Eugenia Boix, Carlos Mena, Forma Antiqua, Aarón Zapico
Winter & Winter 910 231-2
+ Corbetta, J. C. F. Fischer & Kapsperger
The colourful and active life of Agostino Steffani was founded on his early promise as a singer, a talent resulting in him being employed by the Bavarian Elector Ferdinand Maria in 1667, around the time of his 13th birthday. He would remain in Munich for 21 years, composing a number of operas for the electoral court, the last of which, Niobe (1688), has been successfully revived (and recorded). The same year that saw the production of Niobe also found Steffani moving to take up an appointment in Hanover in the service of Duke Ernst August, service that would include not only musical, but also diplomatic activity. Later his career would focus on ecclesiastical duties as Bishop of Spiga and, of particular importance, Apostolic Vicar in northern Germany.

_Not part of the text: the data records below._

Simulation summary

optB88-vdW predicts that Al4PAs2Sb (I-4) (remark: doubtful: it includes the strain energy of another functional's geometry) has a formation energy of -0.5 eV/atom.

PBEsol predicts that Cu2ZnSnSe2S2 (Cmm2) has a formation energy of -0.4 eV/atom.

SCAN predicts that Li2SnF6 (P-31m) has a formation energy of -3.0 eV/atom.

LDA predicts that NaTaN2 (R-3m) (remark: doubtful: it includes the strain energy of another functional's geometry) has a formation energy of -1.2 eV/atom.

r2SCAN gives Ti2VCN2 (Imm2) a formation energy of -1.4 eV/atom.

r2SCAN+D3(BJ)-ATM+SOC gives Cs2SnBr4I2 (I4/mmm) a formation energy of -1.5 eV/atom.

rev-vdW-DF2 gives Y2RuSi (Amm2) a formation energy of -0.6 eV/atom.

HSE06 predicts that LaAgIn3 (I4mm) (remark: doubtful: it includes the strain energy of another functional's geometry) has a formation energy of -0.5 eV/atom.

PBEsol predicts that AlB3N3P (R3m) has a formation energy of -0.7 eV/atom.

PET-OMat-S (machine-learned potential) gives NaAlS2 (R3m) a formation energy of -1.2 eV/atom.

HSE06 gives Li2ZnGeTe4 (I-4) a formation energy of -0.6 eV/atom.

PBEsol gives Ta2VCo2Cu (C2/m) a formation energy of -0.2 eV/atom.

Computed values

Formula  Symmetry  Case  Method  Result
CaAs2  P21/m  (010) surface, 3.8 Å film  r2SCAN  surface energy σ 0.64 J m⁻²
Sn4GeS4Se6  No. 156  indium on the tin site (In(Sn)) (site 2 of 4), 1 in every 12 substituted  SCAN+rVV10  calculated electronic gap between occupied and empty levels 0.000 eV
IrPTe  No. 14  (001) slab, 12.1 Å thick film  N12-SX  calculated bandgap 0.60 eV
MoP2  No. 36  -  r2SCAN+rVV10  DOS within ~0.4 eV of E_F 0.159 states/eV per atom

| compound | symmetry | system | functional | remark | electron affinity [eV] |
|---|---|---|---|---|---|
| (110) full-Heusler Ba2AuSb surface | - | 8.6 Å thick film | HISS | - | 2.55 |
| In2SiS3 | P-1 | sheet, 2 layers | HISS | - | 2.74 |
| (010) ordered In0.5Ga0.5As0.5Sb0.5 surface | Cm | 6.5 Å thick film | DFT-LDA | - | 4.71 |
| (010) LiFeAl2O6 surface | C2/m | 4.2 Å thick film | HSE06 hybrid DFT | not the ground state | 4.79 |
| (010) ordered Sn0.5Si0.5O2 surface | Cmmm | 12.9 Å thick film | r2SCAN meta-GGA | - | 5.37 |
| HNiOCl | P63mc | (11-20) surface, 6.6 Å film | HISS | - | 3.19 |
| PbO2 | - | (110)-oriented slab, ~9 Å thick, outermost O replaced by Se | HSE06 hybrid DFT | - | 5.70 |
| (010) ordered SnSe0.25Te0.75 surface | P2/c | 8.8 Å thick film | r2SCAN meta-GGA | - | 3.99 |
| (110) ordered Mg0.5Zn0.5Te surface | I-42d | 11.1 Å thick film | HSE06 hybrid DFT | - | 3.08 |
| (001) PdNi4S8 surface | F-43m | 4.7 Å thick film | r2SCAN+rVV10 | - | 5.43 |
| (110) SrSnO3 surface | Cmcm | 9.2 Å thick film | AM05 | - | 2.78 |
| (001) SrCoGe2O6 surface | C2/c | 7.9 Å thick film | DFT (PBEsol) | - | 4.03 |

Computed values

When the neutral V_La defect in tetragonal MgLaSn (I4/mmm) (30-site supercell, all Δμ = 0 relative to the elemental phases) is calculated with LDA (remark: doubtful: it includes the strain energy of another functional's geometry), the E_form is 3.61 eV.
We ran r2SCAN on a (1 0 0)-oriented tetragonal SrFeRhAs2 surface (I-4m2) (thickness t = 4.0 Å) and found that its largest atomic spin magnetic moment is 2.756 μB.
When monoclinic Ba8Pt3Pd2 (C2/m) is calculated with PBEsol (remark: without LO-TO splitting), the maximum zone-center phonon frequency (no LO-TO splitting) is 118 1/cm.
When the N_O defect (site 1 of 4) in orthorhombic TiI2O7 (Cmc2_1) (on 1 of 28 sublattice sites) is calculated with PBEsol, the total magnetization of the cell is 1 μB and the largest atomic spin magnetic moment is 0.560 μB.
We ran PBEsol on the Zn_As defect (next to 4 Y and 2 Zr) in orthorhombic Y3ZrAs4 (Cmmm) (on 1 of 16 sublattice sites) and found that its energy of substitution is 2.75 eV.
When tetragonal NiIn3 (P4_2/mnm) is calculated with PBEsol, the average volume per atom is 20.7 Å³ per atom.
When monoclinic NbWMo2Te8 (Pm) is calculated with r2SCAN+D3(BJ)-ATM, the DOS within ~0.4 eV of EF is 0.327 states/eV per atom.
We ran PBEsol on a (11-20)-oriented film of Ca2N (roughly 7 Å in thickness, outermost Ca sites occupied by Sr) and found that its work function Φ is 2.12 eV.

Steffani’s surviving output consists wholly of vocal music, a crucial role being played by the chamber duets for two voices and continuo. For the most part composed before 1702, they incorporate a variety of forms, ranging from the up-to-date alternation of recitative and da capo aria to sectional through-composed works reminiscent of madrigal form. Among the six duets recorded here, the present CD includes two examples of the latter, of which, Occhi, perché piangete is especially striking for its opening Lento section featuring long, painful chromatic legato lines. Indeed, one of the striking aspects of these settings of Arcadian poetry dealing principally with the pain of love is Steffani’s acute response to text, which does not exclude mimetic treatment of such lines as ‘Jove’s flash between your eyes’. The duets are characterized musically by their easy mastery of counterpoint and gracious melodies, the exquisitely interwoven lines of the opening aria of Dimmi, dimmi, Cupido providing a particularly felicitous example. They are, moreover, of considerable historical importance, the influence on the chamber duets the young Handel composed in Italy readily apparent.
The performances are commendable, though not ideal, not least because the rather close acoustic does few favours to the voices; I certainly associate alto Carlos Mena’s always musical singing with having more bloom on the voice than is the case here. His soprano partner Eugenia Boix is a less finished singer – one need only compare the many imitative exchanges between the two – but it is an attractive voice, though liable to become undisciplined under pressure at times. Both singers are largely successful in expressing the texts with greater insight than is sometimes the case. I have ambivalent feelings about the continuo group of cello, theorbo, harpsichord and an anachronistic Baroque guitar. There is at times a stilted feel to their contribution, which only truly comes to life in the interspersed solo items allotted to the theorbo, harpsichord and guitar in works by Kapsberger, Fischer and Corbetta respectively.